Engineering Mechanics


Finalist Names:
Deville, Melanie (School: Westminster Christian School)

Currently, rocket nozzles are designed in a bell shape and the key to the performance of the nozzle is its width. Under expanded nozzles prove optimal performance at low pressure (high altitudes) because the gas will be allowed to expand further. At high pressure (low altitudes), normal or under expanded nozzles prove optimal performance since the gasses are more tightly focused. Engineers use point design when designing these nozzles, meaning that they are built to be optimized at a certain altitude, but when the altitude and pressure changes, there is a large efficiency loss in that design. This project is attempting to test a different nozzle and it’s efficiency if the altitude changes.
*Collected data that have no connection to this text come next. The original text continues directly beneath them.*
Compound	Symmetry	Case	Theory	Remark	Result	measured
SbVSe4	P-6m2	-	PBE+D3(BJ)	-	total magnetic moment per atom 0.16 μ_B/atom	-
WSSe	P-3m1	P-3m1 configuration, 15% heteroatomic pairs	rev-vdW-DF2	-	density ρ 8.478 g cm⁻³; mean NN distance 2.482 angstrom; unit-cell parameter a 3.233 angstrom; c 25.51 angstrom	-
NaAgSe	P4/nmm	-	PET-MAD-S 1.6 (machine-learned potential)	-	formation enthalpy -0.75 eV atom⁻¹	-
PdNiSi2	Pmc2_1	-	PW91	-	N(E) within ~0.2 eV of EF 0.261 states/eV per atom	-
Ag2CoSn	Pmm2	-	PW91	-	N(E) within ~0.2 eV of EF 0.779 states/eV per atom; near-EF spin polarization -60.73 %; maximum local spin moment 1.589 μ_B	-
InGaSb2	R-3m	-	DFT (PBE)	-	formation enthalpy 0.04 eV atom⁻¹	-
Ca2TiSnO6	Pmm2	external pressure of 8 GPa	rigid-ion Morse (force field)	doubtful	mean atomic volume 11.7 Å^3/atom	-
rhombohedral Ba2BiTaO6	-	uniaxial [0001] strain of +1%	PBE0@PBE	-	calculated VBM–CBM gap 4.40 eV	Ba2BiTaO6 (R-3): band gap = 3.2 eV (film, 40 nm, optical absorption)
PtNi2Al3	Fmm2	+2.4% strain along the [100] axis, no transverse cell relaxation	DFT (PBEsol)	-	calculated VBM–CBM gap 0.00 eV	-
BaPbZr2O6	Pmm2	uniaxial [001] strain of +3%	HSE06@PBE	-	calculated direct band gap 5.059 eV	-
SnPbGe2	P-4m2	+1.5% strain along the [100] axis, no transverse cell relaxation	DFT (PBEsol)	-	N(E) within ~0.2 eV of EF 0.146 states/eV per atom	-
BiAs2SbSe3Te3	-	free-standing 2D crystal	DFT (r2SCAN)	doubtful	electron affinity χ 4.63 eV	-
CsKPb2Br6	P4/mmm	-	PET-OMAD-S (machine-learned potential)	without LO-TO splitting	top zone-centre optical mode 160 cm^-1	-
ZrScAuGa	F-43m	-	DFT (PBEsol)	-	formation enthalpy -0.57 eV atom⁻¹	-
Mn2Ge2O7	C2/m	-	PBE+U	-	maximum local spin moment 3.920 μ_B	-
HfPtSi2	Pmc2_1	(010) biaxial strain, ε = -1.2%	DFT (PBE)	-	N(E) within ~0.2 eV of EF 0.476 states/eV per atom; elastic strain energy 2.501 meV atom⁻¹; mean biaxial stress (tension positive) -2.039 GPa	-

It is hypothesized that the nozzle design known as an aerospike will remove the loss of performance and efficiency seen in the bell shaped nozzles, and prove optimal at every altitude and pressure. In order to test this, four different models, one of each nozzle- aerospike, under expanded bell, perfect bell, and over expanded bell- will be modeled and constructed using a 3D printer. Liquidized carbon dioxide will then be passed through each nozzle and the flow will be visualized using schlieren photography. The diameter of the nozzle will be compared to the diameter of the flow in order to see which one matches the closest. After experimentation was performed, it was found that the aerospike kept the flow the most efficient and tightly expanded. This finding is significant because it will allow rockets to be made more efficient, not only in power, but also in fuel consumption and it may help make rockets lighter.